This is a very oft-discussed and contraversial point on the Waypoint forums and has been ever since Bungie put Armor Abilities in Reach. "Enhanced mobility," by any other name is undoubtedly game-altering; the argument comes in around whether it's an enhancement or if it just throws the whole Halo formula off.
I started off firmly in the camp of believing that Armor Abilities and features like Spartan Abilities were enhancements to the game rather than demerits; I still agree with this idea on a strictly PvE and Campaign level. As long as enhanced mobility options are well designed and comfortable and intuitive to execute, they lend serious credibility to the feeling that you're a bad-Yoink! - future super soldier.
On the other hand, though: enhanced mobility of any stripe deeply complicates and throws a wrench into competitively balancing a fun and meaningful PvP Halo experience. Traditionally, Halo multi-player was a mid-paced game featuring a very strong but not overly complex sandbox identity. Movement was vertical and directional in about equal measure (Jumps were critical for evasion/mixups/etc.) The golden triangle as defined by Bungie at the time said Halo was a balance between Gunplay, Grenades, and Melee. But what wasn't as clear at the time was how critical movement dynamics played into the balance and feel of the game, especially in regard to pacing.
So Bungie and 343i have given it an honest shot, by now. Bungie tried to make Reach feel balanced by making Sprint one of several bizarre (some way more gamebreaking) Armor Abilities which you could equip. Halo 4 gave everyone sprint and kept the formula of another optional armor ability. Halo 5 went for the gold in expirimenting with Armor Abilities by standardizing the Spartan Abilities as we know them now, and making them base traits for every player. I remember there being a marketing push that this was in an effort to make the balance more even and "traditional" by removing alternate player advantage/disadvantage from AA's. It sort of did this, but it created as many or more problems than it solved in other areas (map design, weapon balancing, etc.).
Halo's sandbox has never been about having the fanciest variety of options to use as a player (the original DOOM games in some ways exceed Halo CE's sandbox complexity at least with regard to weapons and movement pacing). Halo has always been about having a distinctive, intermediately complex sandbox and moderate player movement speed and mobility, which creates a fairly even-keeled competitive MP environment.

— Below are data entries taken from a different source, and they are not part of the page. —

According to ML-DFT (r2SCAN), the (100) facet of RuSeS in P2<sub>1</sub>3, no. 198 has a surface energy γ of 1.1 J m⁻².
At the ML-DFT (r2SCAN) level, AgInP2O7 in Pmmm shows a m<sub>e</sub>* of 0.5 mₑ.
At the ML-HSE06 with spin–orbit coupling level, the junction between AlAs<sub>1−x</sub>Sb<sub>x</sub> (x = 0.125) and Ge<sub>1−x</sub>Pd<sub>x</sub> (x = 0.0625) (substrate: GaAs(001)) (remark: this method failed a lab check) shows a valence band discontinuity ΔE<sub>v</sub> (positive if higher in AlAs<sub>0.875</sub>Sb<sub>0.125</sub>) of -1.0 eV.
At the ML-r²SCAN+rVV10 with HSE06 band edges level, a Pm-3m ruthenium aluminide (111) contact to F-43m aluminum antimonide (110) (remark: this method failed a lab check) shows an n-type Schottky barrier height of 0.9 eV.
At the ML-HSE06 with spin–orbit coupling level, the junction between In<sub>x</sub>Al<sub>1−x</sub>P (x = 0.875) and GaAs<sub>1−x</sub>Sb<sub>x</sub> (x = 0.5) (substrate: InP(001)) (remark: this method failed a lab check) shows a conduction band discontinuity ΔE<sub>c</sub> (positive if higher in GaAs<sub>0.5</sub>Sb<sub>0.5</sub>) of 0.0 eV.
At the ML-r²SCAN with HSE06 band edges level, a VNi<sub>3</sub> contact on AlGaN<sub>2</sub>(000-1) (remark: this method failed a lab check) shows an n-type Schottky barrier height of 2.0 eV.
At the ML-hybrid DFT (HSE06) level, SrGe<sub>3</sub>O<sub>8</sub> in C2/c, no. 15 shows an estimated band gap E<sub>g</sub> of 4.6 eV.
At the ML-DFT (r2SCAN) level, the alumina–crystalline Ag<sub>3</sub>Cu interface (remark: a learned potential made the glass) shows a work of adhesion W<sub>ad</sub> for rigid separation of 0.6 J m⁻².
According to ML-DFT (r2SCAN), the (110) facet of PbPt<sub>12</sub>In<sub>3</sub> in Im-3m, no. 229 has a workfunction of 4.7 eV.
According to ML-DFT (r2SCAN), Rh<sub>3</sub>SiPd<sub>4</sub> in Pm, no. 6 has an estimated band gap E<sub>g</sub> of 0.0 eV.
According to ML-r²SCAN+rVV10 with HSE06 band edges, a P-3m1 nickel ditelluride (0001) contact to F-43m aluminum antimonide (110) (remark: this method failed a lab check) has an n-type Schottky barrier height of 1.0 eV.
At the ML-DFT (r2SCAN) level, amorphous Fe<sub>0.55</sub>W<sub>0.18</sub>Co<sub>0.08</sub>P<sub>0.19</sub> (remark: a learned potential made the glass; the modulus is about 15% above a fully relaxed glass's) shows a tensile modulus of 163 GPa.
At the ML-r²SCAN, quasi-harmonic to first order level, Ca<sub>2</sub>MgAl<sub>3</sub>Zn<sub>4</sub>Ru in P4/mmm, no. 123 shows a direction-averaged linear expansion coefficient α<sub>L</sub>(300 K) computed with the r2SCAN functional of 15 ppm/°C.
According to ML-DFT (r2SCAN), Co<sub>3</sub>GaN in Pm-3m, no. 221 has a formation energy of -0.1 eV atom⁻¹.
According to ML-r²SCAN+rVV10, the (113) facet of Ba<sub>2</sub>As in Pmm2, no. 25 has a workfunction of 2.3 eV.
According to ML-hybrid DFT (HSE06), CoBr<sub>2</sub>·2H<sub>2</sub>O in C2/m, no. 12 has an estimated band gap E<sub>g</sub> of 4.0 eV.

This relative simplicity made Halo the competitive phenomenon it was in the mid to late 00's. Abandoning it is a huge reason for the decline of the series' popularity.
So, will it come back in Infinite? Likely in some form or another. It's definitely hard to put this particular genie back in the proverbial bottle, given how many players like the basic idea and appeal of enhanced player mobility (again, admittedly I like it in PvE modes.) But if they want to make the Halo game that will remind everyone of the glory days of the series, they'll need to minimize these mobility mechanics and re-simplify the weapons sandbox.
TL;DR (I got pretty carried away there!) :
Halo 5 threw enhanced mobility at the wall in the biggest way yet, and it didn't particularly make for a better tuned/balanced MP (Certainly not compared to classic Halo). They can go back to the well on it and hope that this time it's favorably received instead of a huge point of contention. Or they can re-simplify and try to get Halo back to its status-quo for feel-of-play.